Beirut: Syria's government on Saturday approved a ceasefire deal brokered by its Russian ally and the US to end fighting in the war-ravaged country, but the main opposition group was more cautious.
The landmark deal, reached after marathon talks in Geneva yesterday, could also lead to the first joint military operations by Moscow and Washington against jihadists.
But even as diplomats touted the agreement as a path to peace, a barrage of air strikes on the northwestern city of Idlib killed 24 people and wounded dozens.
The Syrian Observatory for Human Rights said it was not immediately clear who carried out the raids, and said some bodies "were burned beyond recognition".
The truce deal negotiated by US Secretary of State John Kerry and Russian Foreign Minister Sergei Lavrov is set to enter into force on Monday, the first day of the Muslim holiday of Eid al-Adha.
Syrian state news agency SANA reported that the "government has approved the agreement, and a cessation of hostilities will begin in Aleppo for humanitarian reasons".

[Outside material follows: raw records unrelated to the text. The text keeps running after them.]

Neural-network predictions for known or invented materials (not simulated directly)

Formula & Space group & Case & Theory & Result \\
\hline
orthorhombic CoCu2O3 & Pmmn, #59 & (100) facet & ML-DFT-r2SCAN & surface formation energy 0.9 J m-2 \\
orthorhombic Zn3Ba2Si & Fmmm, #69 & (110) facet & ML-DFT-r2SCAN & E_vac − EF 2.8 eV \\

# Properties predicted by machine learning for real and hypothetical materials

Within ML-r2SCAN+rVV10, amorphous TeO$_{2}$-La$_{2}$O$_{3}$-HfO$_{2}$ (molar ratio 65.9:15.6:18.5) (remark: a learned potential made the glass) is found to have a ΔE$_{f}$ of -2.22 eV/atom.
Within ML-r2SCAN+rVV10, amorphous HfO$_{2}$-La$_{2}$O$_{3}$-SiO$_{2}$ (molar ratio 82.7:11.7:5.6) (remark: a learned potential made the glass) is found to have a ΔE$_{f}$ of -3.73 eV/atom.
Within ML-r2SCAN+rVV10, amorphous Si34Hf18Te48 (remark: a learned potential made the glass) is found to have a ΔE$_{f}$ of -0.23 eV/atom.
amorphous N55Mg25Ni12H8 at 2.983 g/cm³ was studied in ML-r2SCAN+rVV10 (remark: a learned potential made the glass), where its ΔE$_{f}$ equals -0.25 eV/atom.
amorphous Se$_{37}$Te$_{34}$In$_{21}$Sb$_{8}$ was studied in ML-r2SCAN+rVV10 (remark: a learned potential made the glass), where its ΔE$_{f}$ equals -0.26 eV/atom.
amorphous Sn57Si26Hf13In4 oxide was studied in ML-r2SCAN+rVV10 (remark: a learned potential made the glass), where its ΔE$_{f}$ equals -2.27 eV/atom.
amorphous Co$_{60}$Cr$_{27}$B$_{13}$ was studied in ML-r2SCAN meta-GGA (remark: a learned potential made the glass), where its ΔE$_{f}$ equals 0.18 eV/atom.
Within ML-r2SCAN+rVV10, amorphous TiO$_{2}$-doped SiO$_{2}$ (3 mol% TiO$_{2}$) (remark: a learned potential made the glass) is found to have a ΔE$_{f}$ of -2.99 eV/atom.
Within ML-r2SCAN+rVV10, amorphous Si$_{0.87}$Ca$_{0.13}$O$_{1.65}$N$_{0.14}$ (remark: a learned potential made the glass) is found to have a ΔE$_{f}$ of -2.83 eV/atom.
Within ML-r2SCAN+rVV10, amorphous Ge68H28Hf4 at 2.216 g/cm³ (remark: a learned potential made the glass) is found to have a ΔE$_{f}$ of 0.20 eV/atom.
amorphous Te$_{57}$As$_{30}$Sb$_{13}$ was studied in ML-r2SCAN+rVV10 (remark: a learned potential made the glass), where its ΔE$_{f}$ equals 0.09 eV/atom.
amorphous Sc$_{2}$O$_{3}$-Al$_{2}$O$_{3}$-ZrO$_{2}$ (molar ratio 62.2:18:19.8) was studied in ML-r2SCAN+rVV10 (remark: a learned potential made the glass), where its ΔE$_{f}$ equals -3.66 eV/atom.
Within ML-r2SCAN meta-GGA, amorphous Fe$_{67}$B$_{26}$Zr$_{7}$ (remark: a learned potential made the glass) is found to have a ΔE$_{f}$ of -0.04 eV/atom.
Within ML-r2SCAN+rVV10, amorphous Nb$_{2}$O$_{5}$-Ga$_{2}$O$_{3}$-HfO$_{2}$-WO$_{3}$ (molar ratio 41.7:15.7:26.8:15.7) (remark: a learned potential made the glass) is found to have a ΔE$_{f}$ of -2.77 eV/atom.
amorphous Se$_{52}$Te$_{33}$Ag$_{15}$ was studied in ML-r2SCAN+rVV10 (remark: a learned potential made the glass), where its ΔE$_{f}$ equals 0.06 eV/atom.
Within ML-r2SCAN+rVV10, amorphous Si$_{0.73}$Ge$_{0.27}$O$_{1.41}$N$_{0.4}$ (remark: a learned potential made the glass) is found to have a ΔE$_{f}$ of -2.17 eV/atom.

Citing "informed sources", it said "the entire agreement was reached with the knowledge of the Syrian government".
The opposition High Negotiations Committee said it had yet to receive the deal's "official text", however.
Leading HNC member Bassma Kodmani told AFP that her group "cautiously welcomed" the deal but was sceptical that Damascus would comply.

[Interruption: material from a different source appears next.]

Sn$_{0.125}$Ge$_{0.875}$/Ge$_{0.28125}$Si$_{0.71875}$ heterojunction, (001) orientation, at the in-plane lattice constant of Si$_{0.5}$Ge$_{0.5}$ | ML-HSE06 + spin-orbit coupling (remark: this method failed a lab check) | valence band step from Si$_{0.71875}$Ge$_{0.28125}$ to Ge$_{0.875}$Sn$_{0.125}$ 0.9 eV
strontium ruthenium oxide SrRu$_{2}$O$_{6}$ (space group P$\bar{3}$1m), diffusion of interstitial Sr, ion charge: 2, path: the easiest | ML-HSE06 on a learned potential's paths | diffusion barrier 0.9 eV
Ta2AlC on InAs(001) | ML-r²SCAN | interfacial energy 0.6 J m⁻²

"We are waiting for Russia to persuade the regime that it is necessary to commit to this agreement" she told AFP.
Both Kerry and Lavrov said the complex plan is the best chance to end the five-year war that has killed 290,000 people and seen millions flee to neighbouring countries.
Under the deal, fighting would halt across the country at sundown on Monday and Syria's air force would stop attacking rebel-held areas.
A "demilitarised zone" would be established around the Castello Road leading into the battered second city of Aleppo so desperately needed aid can be delivered.
In turn, Washington must get opposition groups it backs to separate themselves from the Fateh al-Sham Front, which changed its name from Al-Nusra Front after renouncing its ties to Al-Qaeda.
If a cessation of hostilities holds for one week, the US and Russia -- which back opposing sides in the war -- could start joint operations against those jihadists.